Selected extract —
--- START ---
They took turns to breach, rising at speed from the depths nose upward into the air, their white throats with darker grooves bright in contrast to their bodies, which slowly arched downward to one side as they hit the water with a mighty splash. Wonderful.

The second surprise was a number of red fishing buoys with what looked like the floats that keep the top of nets near water level tied close to them. Either they were full with fish ready to be collected later, or they were being stored there. To arrive at night and get tangled up in one of these unlit traps would have been a sorry end to any cruisers passage.

Fishing methods appear different almost everywhere we go. Early morning and late evening darkly clad men in dark coloured piroque canoes would be sitting hunched over in their canoes around us. The sole occupant would chew something, maybe bread, roll it into a ball and drop it into the water near the canoe and then tap the side of the canoe to attract the fish. We have been told they are bait fishing but we have as yet to see them catch anything!

Concerned that as the seasons draws on and cruisers are now accumulating around the islands ready to find safe havens for the cyclone season there may not be any mooring buoys available, we were doubly thrilled to find only six of the eighteen buoys occupied. We would not have to move on having come so close to this unique gem of an island.

Rob looped one of our stout mooring lines through number 3 buoy, and then did the same with another so we had two separate lines running down as a bridle from both sides of her hull, and backup should one wear through.

As soon as we’d pumped up the dinghy we motored ashore to meet the Customs Officials. It was hot. Even the locals thought it was hot. I love this life and its daily new adventures. Today’s was lifting the dinghy up onto the hard, out of the damaging swell using a crane.

There was first the limestone reef that skirts close inshore around the island to negotiate. Then there is a tiny channel across to the harbour wall. As Rob positioned the dinghy I grabbed the yellow hook and secured our hoisting ring to it. Then we both got pretty wet in the swell getting ourselves ashore. Rob then dashed to the controls on the upright of the crane and I held the painter to have some control over our little rubber duck.
--- END ---
Required work —
According to the extract about cruisers arriving at an island, how many of the eighteen mooring buoys were occupied?

Source information —
--- START ---
Relaxed structures from a DFT study of these cases:
- a 2-atom In cluster on α-cristobalite SiO2(101) with 4.9 single silanols per nm²
- a single In adatom on α-cristobalite SiO2(101) with 4.9 single silanols per nm²
- a 3-atom In cluster on α-cristobalite SiO2(101) with 4.9 single silanols per nm²
- a 4-atom In cluster on α-cristobalite SiO2(101) with 4.9 single silanols per nm²
- a 5-atom In cluster on α-cristobalite SiO2(101) with 4.9 single silanols per nm²
- a 6-atom In cluster on α-cristobalite SiO2(101) with 4.9 single silanols per nm²

They can include metastable forms and reference structures, such as a clean host or a free molecule. Learned potentials proposed many of the starting structures, and made any amorphous part.

A slab (H16In2O64Si32, net moment 2 μB), relaxed in r2SCAN+rVV10 with the first 40 atoms held:
114
Lattice="12.8567 0 0 -2.0524 12.6918 0 0 0 26.8" pbc="T T F"
H 7.08 2.814 2
H 3.353 5.987 2
H -0.375 9.16 2
H 8.755 12.333 2
H 1.73 0.184 2.474
H 10.859 3.357 2.474
H 7.132 6.53 2.474
H 3.405 9.703 2.474
O 5.86 1.102 3.332
O 2.133 4.275 3.332
O 11.262 7.448 3.332
O 7.535 10.621 3.332
Si 6.589 2.542 3.355
Si 2.862 5.715 3.355
Si -0.866 8.888 3.355
Si 8.264 12.061 3.355
Si 2.254 0.294 3.843
O 9.267 0.518 3.774
Si 11.383 3.467 3.843
O 5.539 3.691 3.774
Si 7.656 6.64 3.843
O 1.812 6.864 3.774
Si 3.929 9.813 3.843
O 10.941 10.037 3.774
O 0 2.816 3.898
O 9.129 5.989 3.898
O 5.402 9.162 3.898
O 1.675 12.335 3.898
Si 5.232 0.017 4.345
O 2.383 1.84 4.29
Si 1.505 3.19 4.345
O 11.512 5.013 4.29
Si 10.634 6.363 4.345
O 7.785 8.186 4.29
Si 6.907 9.536 4.345
O 4.058 11.359 4.29
O 7.806 2.578 4.414
O 4.078 5.75 4.414
O 0.351 8.923 4.414
O 9.48 12.096 4.414
Si 9.102 1.721 4.849
O 10.41 2.67 4.866
Si 5.378 4.892 4.851
O 6.68 5.85 4.864
Si 1.646 8.063 4.852
O 2.954 9.014 4.866
Si 10.78 11.239 4.855
O -0.773 12.192 4.866
O 5.251 0.652 5.827
O 1.553 3.815 5.831
O 10.695 7.01 5.818
O 6.921 10.151 5.841
O 8.869 1.161 6.345
O 5.197 4.316 6.347
O 1.413 7.486 6.342
O 10.589 10.684 6.365
O 9.262 5.303 7.195
Si 4.615 0.386 7.284
O 0.13 2.143 7.263
Si 0.925 3.555 7.29
Si 10.041 6.72 7.255
O 5.47 8.524 7.305
Si 6.287 9.92 7.306
O 1.807 11.643 7.257
O 3.58 1.571 7.645
O -0.106 4.754 7.623
O 9.009 7.917 7.594
O 5.313 11.146 7.675
Si 9.41 1.347 7.857
Si 5.696 4.517 7.874
Si 1.936 7.657 7.863
Si 11.093 10.874 7.893
O 10.875 0.683 7.981
O 3.402 6.997 8.008
O 7.179 3.916 8.084
O -0.294 10.254 8.102
O 9.564 2.907 8.264
Si 8.723 4.282 8.341
O 5.8 6.081 8.274
O 2.075 9.213 8.27
O -1.675 12.424 8.336
O 5.788 0.415 8.392
Si 12.388 1.112 8.354
O 2.082 3.562 8.415
O 11.188 6.734 8.392
Si 4.917 7.431 8.361
O 7.479 9.89 8.405
Si 1.258 10.603 8.379
Si 8.807 9.04 8.732
Si 3.413 2.71 8.795
O 4.666 3.732 8.83
Si -0.35 5.872 8.766
O 0.914 6.879 8.849
Si 5.064 12.288 8.803
O 8.391 0.593 8.855
O 10.049 10.072 8.852
O 12.514 1.877 9.787
O 8.919 5.017 9.79
O 5.069 8.132 9.819
O 1.423 11.273 9.852
H 9.808 4.96 10.168
O -0.699 5.152 10.183
H 8.626 7.318 10.162
O 8.626 8.286 10.178
H 2.315 11.303 10.222
H 2.994 1.14 10.327
O 3.292 2.052 10.264
H -0.317 4.279 10.331
O 4.721 11.652 10.252
H 12.243 1.344 10.555
H 4.885 7.625 10.613
H 5.416 11.151 10.706
In 9.045 11.671 11.556
In 7.453 9.264 12.246

A slab (H16In2O64Si32, net moment 2 μB), relaxed in r2SCAN+rVV10 with the first 40 atoms held:
114
Lattice="12.8567 0 0 -2.0524 12.6918 0 0 0 26.8" pbc="T T F"
H 7.08 2.814 2
H 3.353 5.987 2
H -0.375 9.16 2
H 8.755 12.333 2
H 1.73 0.184 2.474
H 10.859 3.357 2.474
H 7.132 6.53 2.474
H 3.405 9.703 2.474
O 5.86 1.102 3.332
O 2.133 4.275 3.332
O 11.262 7.448 3.332
O 7.535 10.621 3.332
Si 6.589 2.542 3.355
Si 2.862 5.715 3.355
Si -0.866 8.888 3.355
Si 8.264 12.061 3.355
Si 2.254 0.294 3.843
O 9.267 0.518 3.774
Si 11.383 3.467 3.843
O 5.539 3.691 3.774
Si 7.656 6.64 3.843
O 1.812 6.864 3.774
Si 3.929 9.813 3.843
O 10.941 10.037 3.774
O 0 2.816 3.898
O 9.129 5.989 3.898
O 5.402 9.162 3.898
O 1.675 12.335 3.898
Si 5.232 0.017 4.345
O 2.383 1.84 4.29
Si 1.505 3.19 4.345
O 11.512 5.013 4.29
Si 10.634 6.363 4.345
O 7.785 8.186 4.29
Si 6.907 9.536 4.345
O 4.058 11.359 4.29
O 7.806 2.578 4.414
O 4.078 5.75 4.414
O 0.351 8.923 4.414
O 9.48 12.096 4.414
Si 9.109 1.721 4.846
Si 10.774 11.236 4.849
O 10.408 2.679 4.864
Si 5.378 4.891 4.854
O 6.678 5.85 4.865
Si 1.65 8.066 4.854
O 2.955 9.02 4.866
O -0.775 12.187 4.866
O 5.263 0.628 5.844
O 1.523 3.832 5.826
O 10.658 7.017 5.819
O 6.927 10.168 5.83
O 8.943 1.136 6.34
O 5.195 4.305 6.349
O 10.522 10.646 6.329
O 1.461 7.5 6.356
O 9.185 5.362 7.217
Si 4.595 0.389 7.295
O 0.123 2.147 7.264
Si 0.879 3.579 7.282
Si 9.982 6.769 7.257
O 5.474 8.541 7.293
Si 6.269 9.952 7.282
O 1.728 11.684 7.262
O 3.606 1.619 7.631
O -0.153 4.772 7.633
O 8.966 7.976 7.602
O 5.276 11.179 7.611
Si 11.064 10.827 7.842
Si 9.45 1.38 7.857
Si 5.687 4.518 7.88
Si 1.932 7.7 7.893
O -0.333 10.158 7.967
O 10.904 0.74 8.121
O 7.16 3.907 8.12
O 3.405 7.083 8.127
O 9.574 2.95 8.203
O 5.8 6.092 8.232
O -1.632 12.388 8.22
O 2.051 9.259 8.303
O 5.744 0.379 8.446
Si 12.461 1.081 8.378
O 2.052 3.613 8.396
Si 8.705 4.302 8.353
O 11.139 6.767 8.387
Si 4.95 7.453 8.376
O 7.433 9.974 8.409
Si 1.17 10.617 8.351
O 8.375 0.642 8.812
Si 3.37 2.751 8.769
O 4.645 3.745 8.844
Si -0.392 5.918 8.756
O 0.884 6.907 8.833
Si 8.748 9.094 8.754
O 10.034 10.07 8.839
Si 5.078 12.31 8.754
O 8.931 4.967 9.822
O 1.264 11.359 9.788
O -0.175 1.706 9.86
O 5.128 8.073 9.881
H 0.728 1.677 10.204
O 3.008 2.063 10.196
H 9.828 4.904 10.177
O -0.763 5.251 10.193
H 6.033 8.13 10.22
O 8.376 8.386 10.172
O 4.941 11.618 10.232
H 8.805 7.552 10.392
H 3.493 1.276 10.47
H -0.206 4.544 10.532
H 1.494 10.826 10.575
H 5.762 11.261 10.588
In 3.225 8.403 11.851
In 3.462 11.374 12.456

A slab (H16In2O64Si32, net moment 2 μB), relaxed in PBEsol with the first 40 atoms held:
114
Lattice="12.8567 0 0 -2.0524 12.6918 0 0 0 26.8" pbc="T T F"
H 7.08 2.814 2
H 3.353 5.987 2
H -0.375 9.16 2
H 8.755 12.333 2
H 1.73 0.184 2.474
H 10.859 3.357 2.474
H 7.132 6.53 2.474
H 3.405 9.703 2.474
O 5.86 1.102 3.332
O 2.133 4.275 3.332
O 11.262 7.448 3.332
O 7.535 10.621 3.332
Si 6.589 2.542 3.355
Si 2.862 5.715 3.355
Si -0.866 8.888 3.355
Si 8.264 12.061 3.355
Si 2.254 0.294 3.843
O 9.267 0.518 3.774
Si 11.383 3.467 3.843
O 5.539 3.691 3.774
Si 7.656 6.64 3.843
O 1.812 6.864 3.774
Si 3.929 9.813 3.843
O 10.941 10.037 3.774
O 0 2.816 3.898
O 9.129 5.989 3.898
O 5.402 9.162 3.898
O 1.675 12.335 3.898
Si 5.232 0.017 4.345
O 2.383 1.84 4.29
Si 1.505 3.19 4.345
O 11.512 5.013 4.29
Si 10.634 6.363 4.345
O 7.785 8.186 4.29
Si 6.907 9.536 4.345
O 4.058 11.359 4.29
O 7.806 2.578 4.414
O 4.078 5.75 4.414
O 0.351 8.923 4.414
O 9.48 12.096 4.414
Si 9.104 1.721 4.862
O 10.417 2.669 4.881
Si 5.382 4.892 4.864
O 6.686 5.853 4.88
Si 1.648 8.062 4.867
O 2.96 9.014 4.882
Si 10.783 11.239 4.871
O -0.766 12.194 4.882
O 5.255 0.646 5.837
O 1.558 3.798 5.846
O 10.703 7.011 5.825
O 6.917 10.137 5.856
O 8.858 1.182 6.372

O 8.137 2.79 16.041
O 10.209 4.864 15.971
Si 4.585 1.344 16.198
O 10.075 7.646 16.333
O 3.517 2.525 16.367
O 6.987 8.272 16.474
O 4.798 6.19 16.595
O 1.408 9.9 16.735
Th 1.638 3.665 16.837
O 7.501 5.794 16.924
Hf 8.677 9.156 17.162
Ta 3.322 9.622 17.152
Hf 9.535 5.956 17.521
O 0.23 1.901 17.616
O 4.767 0.598 17.687
O 7.794 0.41 17.843
Hf 8.638 2.302 17.857
Hf 6.117 7.099 17.919
O 4.374 8.328 17.856
O 1.046 5.88 18.072
O 8.752 7.537 18.607
O 9.472 4.166 18.687
O 9.91 9.676 18.81
O 2.532 10.17 18.946
O 6.945 2.717 19.002
O 2.811 4.125 18.977
Hf 0.641 0.677 19.215
O 6.367 8.575 19.338
O 6.156 5.881 19.627
Th 6.251 0.416 19.663
Hf 2.033 5.962 19.75
O 9.351 1.707 19.848
O 3.555 7.214 20.168
O 1.29 2.224 20.39
O 4.852 2.204 20.428
Hf 6.21 3.949 20.396
O 0.921 7.568 20.356
Hf 9.549 8.518 20.487
Hf 3.094 3.084 20.645
Hf 9.886 3.46 20.563
Hf 2.699 8.935 20.599
O 1.023 4.741 21.033
Hf 6.325 7.492 20.963
O 0.882 10.012 21.046
O 7.96 9.951 21.036
O 8.045 4.317 21.094
O 4.368 4.667 21.131
O 4.489 9.853 21.061
O 8.15 7.195 21.17
O 6.236 3.446 22.701
O 9.732 3.45 22.698
O 2.733 3.455 22.698
O 2.728 8.701 22.698
O 6.234 8.697 22.703
O 9.724 8.7 22.701
O 2.733 0.725 22.899
O 6.233 0.722 22.906
O 9.731 0.725 22.902
O 2.731 5.977 22.884
O 6.23 5.971 22.891
O 9.728 5.975 22.888
Hf 0.979 4.86 23.176
Hf 4.479 4.858 23.181
Hf 7.98 4.856 23.181
Hf 0.98 10.111 23.187
Hf 4.481 10.111 23.194
Hf 7.982 10.108 23.195
Hf 2.733 2.197 24.284
Hf 6.234 2.193 24.288
Hf 9.735 2.196 24.286
Hf 2.729 7.441 24.277
Hf 6.231 7.438 24.282
Hf 9.729 7.439 24.28
O 0.982 3.486 24.649
O 0.984 1.045 24.715
O 4.482 1.045 24.72
O 7.984 1.043 24.722
O 4.48 3.484 24.653
O 7.985 3.483 24.656
O 0.981 6.289 24.703
O 4.477 6.289 24.707
O 7.979 6.287 24.708
O 0.976 8.73 24.652
O 4.476 8.729 24.656
O 7.978 8.727 24.661

A slab (Hf24O113Si24Ta2Th6), relaxed in r2SCAN:
169
Lattice="10.5 0 0 0 10.5 0 0 0 30" pbc="T T F"
O 4.432 2.27 5.319
O 1.666 3.479 5.436
O 6.175 0.134 5.605
O 7.003 2.709 5.737
O 9.395 3.806 5.663
Si 5.783 1.675 6.046
O 8.606 9.774 5.988
Si 3.135 2.977 6.052
O 7.207 5.324 6.279
O 6.801 7.912 6.261
O 0.163 8.031 6.311
Si 0.353 3.848 6.388
Si 7.929 3.869 6.39
Si 7.053 9.508 6.431
O 0.58 0.2 6.545
O 3.737 4.37 6.617
Si 10.016 9.482 6.728
O 2.503 6.864 6.764
O 0.433 5.36 7.004
O 2.725 1.775 7.058
Si 6.63 6.561 7.166
Si 0.928 6.899 7.217
Si 3.577 5.791 7.363
Si 1.262 1.297 7.547
O 0.365 2.667 7.534
O 5.041 6.431 7.455
O 5.627 1.62 7.681
O 8.175 3.65 7.976
O 6.676 9.743 8.004
O 9.646 9.429 8.296
O 7.392 6.573 8.611
Si 6.426 0.661 8.738
O 2.892 5.455 8.794
O 0.65 7.372 8.772

Relaxed structures: NiO

Films of NiO with (001) faces were cut to different thicknesses. Each has the bulk's composition, and bare surfaces. The in-plane lattice was held at the bulk's, and all atoms relaxed.

The (001) surface of NiO (Fm-3m), 6.1 Å film, spin-polarized, not the ground state, relaxed in PBEsol (GPAW):
6
Lattice="2.9112 0 0 0 2.9112 0 0 0 17.0966" pbc="T T F"
Ni 1.456 1.456 6.444
O 0 0 6.594
Ni 0 0 8.548
O 1.456 1.456 8.548
O 0 0 10.502
Ni 1.456 1.456 10.652

The (001) surface of NiO (Fm-3m), 10.2 Å film, spin-polarized, not the ground state, relaxed in PBEsol (GPAW) (doubtful):
10
Lattice="2.9112 0 0 0 2.9112 0 0 0 21.1932" pbc="T T F"
Ni 1.456 1.456 6.405
O 0 0 6.516
Ni 0 0 8.481
O 1.456 1.456 8.663
O 0 0 10.597
Ni 1.456 1.456 10.597
O 1.456 1.456 12.53
Ni 0 0 12.712
O 0 0 14.677
Ni 1.456 1.456 14.788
--- END ---
Written response —
Six.